Rear view - south west end
Central dome - inside
View inside - north end
View from south east
Signboard of the mosque
Grave of Musa Khan - north east of mosque
Building of Shahidullah Hall, Dhaka University
Placid water of the famous pond between Shahidullah Hall and Fazlul Huq Hall
Musa Khan, ruler of Bhati (East Bengal Delta), was the son and successor of Isa Khan Masnad-i-Ala, a powerful ruler of Bhati, descendant of an Afghan chieftain settled in Bengal in the reign of Nusrat Shah and carved out an independent principality in the Bhati region. He inherited a vast territory in 1599 , comprising a half of greater Dhaka and Comilla districts, almost the whole of greater Mymensingh district, and perhaps some portions of the greater districts of Rangpur, Bogra and Pabna. He possessed a formidable fleet of war-boats, and besides his capital Sonargaon, he had fortified posts at Khizrpur, Katrabo, Kadam Rasul, Sreepur and Vikramapur.

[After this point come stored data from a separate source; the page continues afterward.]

According to r2SCAN, Ba2Ag4In3Ga (P-4m2, #115) (-1% uniaxial strain parallel to [110]) has an average Poisson strain of 0.419 %.
According to r2SCAN, BaMgAu (P-62m) (+3% uniaxial strain along [11-20]) has an average Poisson strain of -1.349 %.
At the PBEsol level, Fe2Si (P-3m1) (+1.6% uniaxial strain along [0001]) shows an average Poisson strain of -0.361 %.
According to r2SCAN, AlB2-type ZrB2 (P6/mmm) (-2% uniaxial strain along [0001]) has an average Poisson strain of 0.400 %.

Computed values

Compound; Symmetry; Functional; Remark; Result; observed
Y₂MgPd₂ intermetallic; No. 127; PBE; -; V/N 22.6 A^3/atom; -
wurtzite BAs; No. 186; r2SCAN; -; ε∞ (r2SCAN) 9.14; -
CaBe₂Si₂ (calcium beryllium silicide); No. 139; r2SCAN; -; magnetic moment 0.00 μB per atom; -
LiInTe2; P3m1; r2SCAN+rVV10; -; V/N 29.4 A^3/atom; -
YNb₃O₆ (yttrium niobium oxide); No. 189; r2SCAN; -; "mass density 6.02 g/cm^3; energy relative to competing phases -26 meV per atom; E_coh per atom 7.04 eV per atom"; -
Na2BaHgSb2; P3m1; r2SCAN; -; "mass density 5.79 g/cm^3; E_coh per atom 2.34 eV per atom; Fermi-level density of states 0.027 per eV per atom"; -
Sr₂YbIn₂H₂ (strontium ytterbium indium hydride); No. 139; r2SCAN; -; magnetic moment 0.00 μB per atom; -
Sc₂AsCl₂; No. 164; phonons alone in r2SCAN, at 300 K; -; electron λ_mfp (300 K, r2SCAN) 8.2 nm; -
HgHfF₆ (mercury hafnium fluoride); No. 148; r2SCAN; without LO-TO splitting; highest Γ-point phonon frequency 618 cm-1; -
rock-salt AgCl; Fm-3m; PBE0; -; calculated electronic band gap 3.12 eV; band gap = 3.2 eV (298 K)
TiO₅S; No. 9; r2SCAN+D4; -; "lowest optic-mode frequency ω_opt,min 85 cm-1; top of the phonon spectrum at Γ with the LO–TO correction applied 1293 cm-1; total bandwidth of hyperbolic dispersion 653 cm-1; ω_min of the polar optical modes 240 cm-1"; -
CsRh₂PbBi intermetallic; No. 129; a learned potential, which relaxed it where DFT didn't; -; "volume after relaxation with a machine-learning potential only 27.95 A^3/atom; formation energy E_f from a purely MLIP-based relaxation -0.149 eV per atom; energy above hull (E_hull) from relaxation with only a machine learning interatomic potential 91 meV per atom"; -
Ga₂Cs₂As₂O₇; No. 44; r2SCAN+rVV10; -; magnetic moment 0.00 μB per atom; -
Tl₂PbInCl₅ (thallium lead indium chloride); No. 5; optB86b-vdW; -; magnetic moment 0.00 μB per atom; -
Bi₂Te (bismuth telluride); No. 164; r2SCAN+D4; -; "mass density 8.52 g/cm^3; energy relative to competing phases 6 meV per atom; Fermi-level density of states 0.04 per eV per atom"; -
chalcopyrite CuBSe₂; -; HSE06; -; calculated smallest direct band-gap energy Eg,dir 2.39 eV; -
First-principles data

PET-OMAD-S (machine-learned potential) predicts that ordered Cd0.25Zn0.75Se (Cm, #8) has a volume of 23.8 Å³/atom.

Simulation summary

With PBE, we obtain for rhombohedral Sc2BiAlO6 (No. 146) a calculated lowest direct band-gap energy E_dir of 2.972 eV.

Calculations on cubic ordered Al0.75In0.25As (No. 215) with GW (G₀W₀@PBE) yield a calculated lowest direct band-gap energy E_dir of 1.976 eV.

With HSE06@PBE, we obtain for CdTe (at 1 GPa) a calculated lowest direct band-gap energy E_dir of 1.523 eV. In the lab, CdTe (zincblende, F-43m) at ambient pressure shows a band gap of 1.56 eV (300 K).

Calculations on ZnTe (F-43m) with HSE06 yield a calculated lowest direct band-gap energy E_dir of 2.300 eV. Measurements on ZnTe (F-43m) find a band gap of 2.39 eV (2 K).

Musa Khan, with the assistance of other Bhuiyans (region lords), fought against the Mughal imperial forces for a decade to maintain his supremacy over East Bengal. But after defeats and the fall of his strongholds including Sonargaon (1611) he had to surrender at long last. He was taken to the vice-royal court at Jahangirnagar, subsequently having been treated kindly by Ibrahim Khan Fath-e-Jang (1617-1624) he served the viceroy faithfully and distinguished himself in the Mughal conquest of ‘Tippera’ and suppression of revolt in ‘Kamrupa’. Musa Khan died in Dhaka in 1623. He lies buried in the Bagh-i-Musa Khan, close to the Musa Khan Mosque situated within the Shahidullah Hall Compound of Dhaka University. (Ref: banglapedia).
The Mosque built on raised platform depicts ‘Shaistakhani style’ of architecture named after the noted Mughal General Shaista Khan who later became Subehdar of Bengal. It is believed that Munawar Khan, grandson of Musa Khan, built this mosque.
There is a signboard in the Mosque compound about this historical landmark. The mosque presently is in pretty deplorable shape and offers a shabby appearance. It needs renovation and restoration to elevate the image to match the elegant structures of Shahidullah Hall and Curzon Hall situated close to it in the heart of the city once known as Bagh-e-Badshahi, now Ramna, the persian name given by the Mughals.